How do you make someone keep a promise in politics? There’s a trick that political organizers use to increase a voter’s likelihood to actually vote. When a voter promises to go the polls, organizers ask them for the details. What time of day will you go? Will you walk or drive?

Getting a voter to form a mental image of how they’ll get to the polls doesn’t guarantee they’ll take the time or effort to vote over, for example, work, family life or Netflix. But it does increase the odds. Scaling up to presidential promises, immigration advocates are hoping detail might help in this election cycle.

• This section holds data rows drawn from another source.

DFT results

- Pca2_1 Hf0.5Zr0.5O2 (011) slab in vacuum (4 cation layers), c-axis polarization, alternating hafnium and zirconium planes, uncovered surfaces: r2SCAN+rVV10 (remark: not checked against measurements; it may have no barrier to the lower form; only metastable) electron potential energy in vacuum outside the positive polar surface minus that outside the negative one -0.50 eV
- a free-standing (111) film of 5 cation layers cut from polar orthorhombic (Pca21) HfO2, polar axis c, with 1 × (O replaced by N on the positive face and H⁺ added on the negative face) per 45 Å² cell: LDA on r2SCAN+rVV10 geometries (remark: not checked against measurements; sensitive to the arrangement of H) electron potential energy in vacuum outside the positive polar surface minus that outside the negative one 0.38 eV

First-principles data

Calculations on HfZrN2 [P-6m2] (-1% biaxial strain in the (0001) plane) with PET-OMAD-S (machine-learned potential) yield an E_strain of 3.858 meV per atom and an average in-plane stress (tensile positive) of -5.465 GPa.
Computed values

* β-W: GGA-PBEsol (remark: doubtful) density of states within about 0.2 eV of the Fermi level 0.360 states/eV per atom
* rock-salt HfC (Fm-3m): GGA-PBEsol volume 12.3 Å³ per atom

DFT results

## matlockite-type SrClF [P4/nmm], Cl on F's site, in the growth that favours it most
r2SCAN with HSE06 band edges results
remark: further charges may be stable
formation energy with Fermi level at valence band top (charge +1): -0.29 eV
formation energy with Fermi level at valence band top (charge 0): 1.10 eV

## BaSi7P10 [P1, triclinic], Ba interstitial (Ba_i), in the growth environment that most promotes this defect
r2SCAN with HSE06 band edges results
remark: further charges may be stable
formation energy with Fermi level at valence band top (charge +2): 2.31 eV
formation energy with Fermi level at valence band top (charge +1): 3.57 eV
formation energy with Fermi level at valence band top (charge 0): 4.93 eV

## δ-GeS2 [I41/acd], Al on Ge's site, in the growth that favours it most
r2SCAN+rVV10 with HSE06 band edges results
remark: further charges may be stable
formation energy with Fermi level at valence band top (charge +1): 1.35 eV
formation energy with Fermi level at valence band top (charge 0): 1.07 eV
formation energy with Fermi level at valence band top (charge -1): 2.08 eV

## tetragonal LaOF [P4/nmm, tetragonal], Mg substitutional on La (Mg_La), in the growth environment that most promotes this defect
r2SCAN with HSE06 band edges results
remark: further charges may be stable
formation energy with Fermi level at valence band top (charge 0): 2.65 eV
formation energy with Fermi level at valence band top (charge -1): 3.92 eV

## BaS3 [P-421m], S vacancy, site 4e at 0.18 0.68 0.48, in the growth that favours it most
r2SCAN+rVV10 with HSE06 band edges results
remark: further charges may be stable
formation energy with Fermi level at valence band top (charge +2): 1.25 eV
formation energy with Fermi level at valence band top (charge 0): 0.80 eV

## SrMg3SiN4 [I41/a], Li on Mg's site, site 16f at 0.02 0.41 0.56, in the growth that favours it most
r2SCAN with HSE06 band edges results
remark: further charges may be stable
formation energy with Fermi level at valence band top (charge 0): 1.53 eV
formation energy with Fermi level at valence band top (charge -1): 2.20 eV

## ordered AgGaTe1.5Se0.5 [C2, monoclinic], antisite Ag on the Ga sublattice (Ag_Ga), in the growth environment that most promotes this defect
r2SCAN+rVV10 with HSE06 band edges results
formation energy with Fermi level at valence band top (charge 0): 1.46 eV
formation energy with Fermi level at valence band top (charge -1): 1.64 eV
formation energy with Fermi level at valence band top (charge -2): 2.13 eV

## YPSe3S [P-1, triclinic], N substitutional on Se (N_Se), 2i site at (0.12, 0.53, 0.77), under the growth conditions most favorable for the defect
r2SCAN+rVV10 with HSE06 band edges results
formation energy with Fermi level at valence band top (charge +1): 1.45 eV
formation energy with Fermi level at valence band top (charge 0): 1.64 eV
formation energy with Fermi level at valence band top (charge -1): 2.44 eV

At the r²SCAN+rVV10 level, Ba2Sr2BiSbO (I4mm) shows a lattice vibrational free energy at 50 K of 20 meV atom⁻¹, a lattice vibrational free energy at 100 K of 13 meV atom⁻¹, a lattice vibrational free energy at 200 K of -16 meV atom⁻¹, a lattice vibrational free energy at 298 K of -56 meV atom⁻¹, a lattice vibrational free energy at 600 K of -223 meV atom⁻¹ and a lattice vibrational free energy at 1000 K of -504 meV atom⁻¹.

According to r²SCAN + spin-orbit coupling, free carriers (electrons) in monoclinic CuAlSeS (Cc, #9) has a largest ratio of power factor to scattering time at 300 K with a thermopower of at least 100 μV/K in magnitude of 1.8 ×10¹⁰ W/(m K² s) and a largest ratio of power factor to scattering time at 600 K with a thermopower of at least 100 μV/K in magnitude of 21 ×10¹⁰ W/(m K² s).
Compound	Space group	Case	Functional	Remark	Result
HgEu(110) slab	#221	t<sub>film</sub> = 5.4 Å	GGA-PBEsol	-	theoretical band gap 0.00 eV
Fe2Pd6Ag	C2/m	-	PBEsol+DMFT	-	theoretical band gap 0.00 eV
tialite (TiAl<sub>2</sub>O<sub>5</sub>)	-	W replacing Ti (W<sub>Ti</sub>), 1 out of 6	DD-r²SCANH	-	theoretical widest gap near the Fermi level 3.230 eV; theoretical gap between filled and empty levels 2.665 eV; net spin moment of the cell 2 μB
Hf<sub>3</sub>Se<sub>2</sub>	#139	two-dimensional (2D) nanosheet, layer count 3	MS0	-	theoretical band gap 0.00 eV
ScSeCl	Pmmn	sheet, 3 layers	HSE06+D3	-	cleavage energy 0.19 J/m²
AuAgS4	P2/c	-	PET-OMat-S (machine-learned potential)	-	energy of formation -0.02 eV per atom
FePd2Pt2	Cm	-	GGA-PBEsol	-	density of states within about 0.4 eV of the Fermi level 1.150 states/eV per atom; spin polarisation near the Fermi level -18.51 %; shear modulus (Hill average) 77.60 GPa; Young's modulus (Hill average) 208.9 GPa; highest zone-centre vibration of the computed cell 204.7 cm⁻¹; largest spin moment on one atom 3.200 μB
NiCaSiGe<sub>2</sub>	#107	-	GGA-PBEsol	-	energy of formation -0.51 eV per atom
W<sub>2</sub>NbC<sub>3</sub>	#187	S replacing C (S<sub>C</sub>) (next to 6 W), 1 out of 12	r²SCAN	-	substitution energy -0.02 eV
HgCdMgTe<sub>3</sub>(010) slab	#8	t<sub>film</sub> = 4.6 Å	MACE-MPA-0 (machine-learned potential)	-	surface energy 0.15 J/m²
Zn<sub>3</sub>Cu<sub>3</sub>Au<sub>2</sub>	#47	neutral antisite Zn on the Au sublattice (Zn<sub>Au</sub>), simulation box of 32 atoms	GGA-PBEsol	-	density of states within about 0.4 eV of the Fermi level 0.274 states/eV per atom
Cr<sub>2</sub>PbK<sub>2</sub>O<sub>8</sub>	#166	neutral vacancy on the Cr sublattice (V<sub>Cr</sub>), simulation box of 26 atoms	HSE06	-	theoretical widest gap near the Fermi level 3.015 eV; theoretical gap between filled and empty levels 3.015 eV
Bi<sub>3</sub>Rh<sub>6</sub>Te<sub>8</sub>Se	#1	intermediate defect pair	r²SCAN	-	lattice constant a 9.597 Å; lattice constant b 9.662 Å; lattice constant c 9.668 Å; shortest distance between the two Se atoms 5.022 Å
BiSnIn	#156	neutral antisite Sn on the Bi sublattice (Sn<sub>Bi</sub>), 27-atom supercell, referenced to the pure elements	optB86b-vdW	doubtful: it includes the strain energy of another functional's geometry	defect formation energy -0.15 eV
AlInAg<sub>2</sub>Pd<sub>2</sub>Zr<sub>2</sub>	#115	-	r²SCAN+SOC	-	density of states within about 0.4 eV of the Fermi level 0.400 states/eV per atom
Sn<sub>2</sub>Ti<sub>2</sub>Sc<sub>2</sub>O(100) slab	#139	t<sub>film</sub> = 6.2 Å	r²SCAN	-	mean distance to the nearest neighbour 2.372 Å; distance between the film's outermost nuclei 4.436 Å; shortest distance between two atoms 2.010 Å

Q: What does rMS-RPBEl give for Cu2EuGe2 in Fmmm?
A: The net magnetic moment μ is 1.35 μ_B/atom.

Task: estimate the r²SCAN result for Ni3Rh(100) surface in I4/mmm (7.1 Å film).
Answer: net magnetic moment μ 0.86 μ_B/atom

Task: estimate the r2SCAN+D3(BJ) result for Cu2Ge3O8(100) surface in C2/m (9.6 Å film) (remark: not the ground state).
Answer: net magnetic moment μ 0.15 μ_B/atom

Q: What does r²SCAN give for MnScSi(100) surface in P4/nmm (3.7 Å film)?
A: The net magnetic moment μ is 1.04 μ_B/atom.

Task: estimate the r²SCAN result for Ni3Mn in I4/mmm.
Answer: net magnetic moment μ 1.42 μ_B/atom
Experimentally, Ni0.75Mn0.25 (Pm-3m) has a saturation moment per atom of 1.02 μB (atomically ordered).

Q: What does HSE give for NiWO4 in P2/c (remark: not the ground state)?
A: The net magnetic moment μ is 0.33 μ_B/atom.

Q: What does GGA-PBEsol give for the (001) surface of MnPd4 in I4/m (3.9 Å film) (remark: not the ground state)?
A: The net magnetic moment μ is 0.96 μ_B/atom.

Q: What does HSE give for Al3Pd2Co(110) surface in P4/mmm (4.1 Å film)?
A: The net magnetic moment μ is 0.32 μ_B/atom.

Q: What does r²SCAN give for a slab model of the (101) surface of Mn3N2 (about 11 Å thick) (remark: not the ground state)?
A: The net magnetic moment μ is 1.97 μ_B/atom.

Task: estimate the r²SCAN result for a slab model of the (100) surface of CoIr3 (about 8 Å thick, with Ni for the outermost Co).
Answer: net magnetic moment μ 0.60 μ_B/atom

Q: What does HISS give for AlCu6Co in R-3m?
A: The net magnetic moment μ is 0.24 μ_B/atom.

Q: What does MVS give for IrNi3Cu2 in P-3m1 (remark: doubtful)?
A: The net magnetic moment μ is 0.56 μ_B/atom.

Q: What does HSE give for the (001) surface of Hf2CrN3 in Immm (4.6 Å film)?
A: The net magnetic moment μ is 0.63 μ_B/atom.

Q: What does r²SCAN give for SnIr2U2 in P4/mbm?
A: The net magnetic moment μ is 0.68 μ_B/atom.

Task: estimate the vdW-DF-cx result for CrBr2 in P4_2/mnm.
Answer: net magnetic moment μ 1.33 μ_B/atom

Q: What does GGA-PBEsol give for a slab model of the (110) surface of Ni4Pd (about 9 Å thick ({100} on the underlying cubic axes), with Au for the outermost Pd)?
A: The net magnetic moment μ is 0.57 μ_B/atom.

Q: What does HSE give for Tb2B2C3 in Cmmm?
A: The net magnetic moment μ is 1.73 μ_B/atom.

Task: estimate the mBEEF result for VMg5O6(010) surface in C2/m (4.5 Å film).
Answer: net magnetic moment μ 0.18 μ_B/atom

Task: estimate the GGA-PBEsol result for Co2Ag2Cu in C2/m.
Answer: net magnetic moment μ 0.66 μ_B/atom

Task: estimate the r²SCAN result for the (100) surface of MgMnCu2S4 in I-42m (5.3 Å film).
Answer: net magnetic moment μ 0.38 μ_B/atom

Task: estimate the GGA-PBEsol result for the (100) surface of VFePtPd in I-4m2 (5.6 Å film) (remark: doubtful).
Answer: net magnetic moment μ 0.25 μ_B/atom

Task: estimate the GGA-PBEsol result for rhombohedral DyOF(0001) surface (12.6 Å film).
Answer: net magnetic moment μ 1.67 μ_B/atom

Task: estimate the GGA-PBEsol result for double perovskite RhZnLa2O6(010) surface (5.7 Å film).
Answer: net magnetic moment μ 0.10 μ_B/atom

Q: What does r2SCAN+rVV10 give for the (110) surface of Ti2CrIr in Fm-3m (6.4 Å film)?
A: The net magnetic moment μ is 0.64 μ_B/atom.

crystal, symmetry, system, theory, remark, result
ordered V3W0.5Mo0.5, Amm2, "iron dopant on a molybdenum site, 1 in 4", PBEsol, -, DOS near E_F (about ±0.4 eV) 1.191 states/eV per atom
2H-TaSe2, -, "scandium dopant on a tantalum site, 1 in 8", rVV10, doubtful: the cell isn't fully relaxed, DOS near E_F (about ±0.4 eV) 0.571 states/eV per atom
La3AlO, Pm-3m, -, optB86b-vdW, -, DOS near E_F (about ±0.4 eV) 0.723 states/eV per atom
HfZr4CN4, I4mm, "titanium dopant on a zirconium site (site 3 of 4), 1 in 20", HSE06, -, DOS near E_F (about ±0.4 eV) 0.238 states/eV per atom
Sr2RuGa, R3m, "neutral Sr vacancy (site 1 of 2), 28-atom cell", vdW-DF-cx, -, DOS near E_F (about ±0.4 eV) 0.677 states/eV per atom
Hf3Zr3CN5, Pmm2, "neutral hafnium-site vacancy (site 2 of 3), 24-atom cell", r2SCAN, -, DOS near E_F (about ±0.4 eV) 0.244 states/eV per atom
VWN2, P3m1, "manganese dopant on a vanadium site (site 3 of 3), 1 in 12", r²SCAN+rVV10, -, DOS near E_F (about ±0.4 eV) 0.413 states/eV per atom; spin polarization near E_F 1.12 %; M_tot per cell 2.468 Bohr magnetons; largest on-site spin moment 3.380 Bohr magnetons
BaSr3Au4Sn2, C2, -, r2SCAN, -, DOS near E_F (about ±0.4 eV) 0.311 states/eV per atom; mixing energy relative to Ba2Au2Sn and Sr2Au2Sn in the Immm structure 6.733 meV/atom
Ni2B, Pnma, -, HSE03, -, DOS near E_F (about ±0.4 eV) 0.410 states/eV per atom
Ba2Pt6GaGe, R-3m, -, HSE06, -, DOS near E_F (about ±0.4 eV) 0.325 states/eV per atom
Nb2WSeS5, Cm, -, HSE06+D3(BJ), -, DOS near E_F (about ±0.4 eV) 0.251 states/eV per atom
Hf2TiRh2NiAl3, Amm2, "lead dopant on an aluminum site (10-fold site), 1 in 9", r2SCAN, -, DOS near E_F (about ±0.4 eV) 0.423 states/eV per atom
Y3IrPdAgIn3, P3, -, r2SCAN, -, DOS near E_F (about ±0.4 eV) 0.516 states/eV per atom
Sr3CaAl8, R3m, "Ba substituting for Sr (next to 12 Al, 3 Ca and 1 Sr), 1 in 12", HISS, -, DOS near E_F (about ±0.4 eV) 0.448 states/eV per atom
CuMnFe4O8, F-43m, "neutral Cu-on-Fe antisite, 28-atom cell", N12, -, DOS near E_F (about ±0.4 eV) 0.878 states/eV per atom; spin polarization near E_F -51.83 %; M_tot per cell 17.39 Bohr magnetons; largest on-site spin moment 3.933 Bohr magnetons
ZrAuGe2, P4/mmm, -, r²SCAN+SOC, -, DOS near E_F (about ±0.4 eV) 0.411 states/eV per atom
Task: estimate the r²SCAN result for substitutional tellurium on the oxygen site in baddeleyite-type HfO2 (at the O site with 3 Hf neighbors (average distance 2.08 Å), spin moment 1 μB in the +3 charge state and 0 μB in the +2 charge state, with the +3 charge state in a metastable structure) (remark: it has rearranged away from the named sites; one charge is never the lowest (negative U); such values missed their lab check).
Answer: emission width at 0 K (electron capture at charge +3) 0.50 eV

“I cannot guarantee that it is going to be in the first 100 days,” then-candidate Barack Obama told Jorge Ramos in May of 2008. “But what I can guarantee is that we will have in the first year an immigration bill that I strongly support and that I'm promoting. And I want to move that forward as quickly as possible."

That never support never came through. Worse yet for immigration groups, the belated bill he promoted four years later failed to pass a hostile Congress that was angry over how Obama did spend his political capital, such as the Affordable Care Act.

It’s unclear how Bernie Sanders or Martin O’Malley can make even “the best laid plans” a reality.

Team O’Malley argues that the former governor's record in Maryland proves that he can get immigration legislation passed. But he passed those laws with a partisan majority in his state congress, a luxury that’s unlikely in 2017.

Sanders, meanwhile, is out-promising then-candidate Barack Obama, pledging to put immigration in the agenda for his first hundred days. Immigration will likely fall lower on his list of priorities than campaign finance reform or an education bill.

Clinton’s plan to pass comprehensive immigration reform, “elect more Democrats,” is similarly rough.

On the executive action side, all that immigration advocates can really do is press for more and more details. In that sense, they are succeeding in getting the candidates to talk about immigration in a way that was unimaginable ten years ago.

How will you make this work? When will you sign the order? By drilling for depth, pro-immigrant groups might get candidates to form a mental image, a remember them if and when they make it to the White House.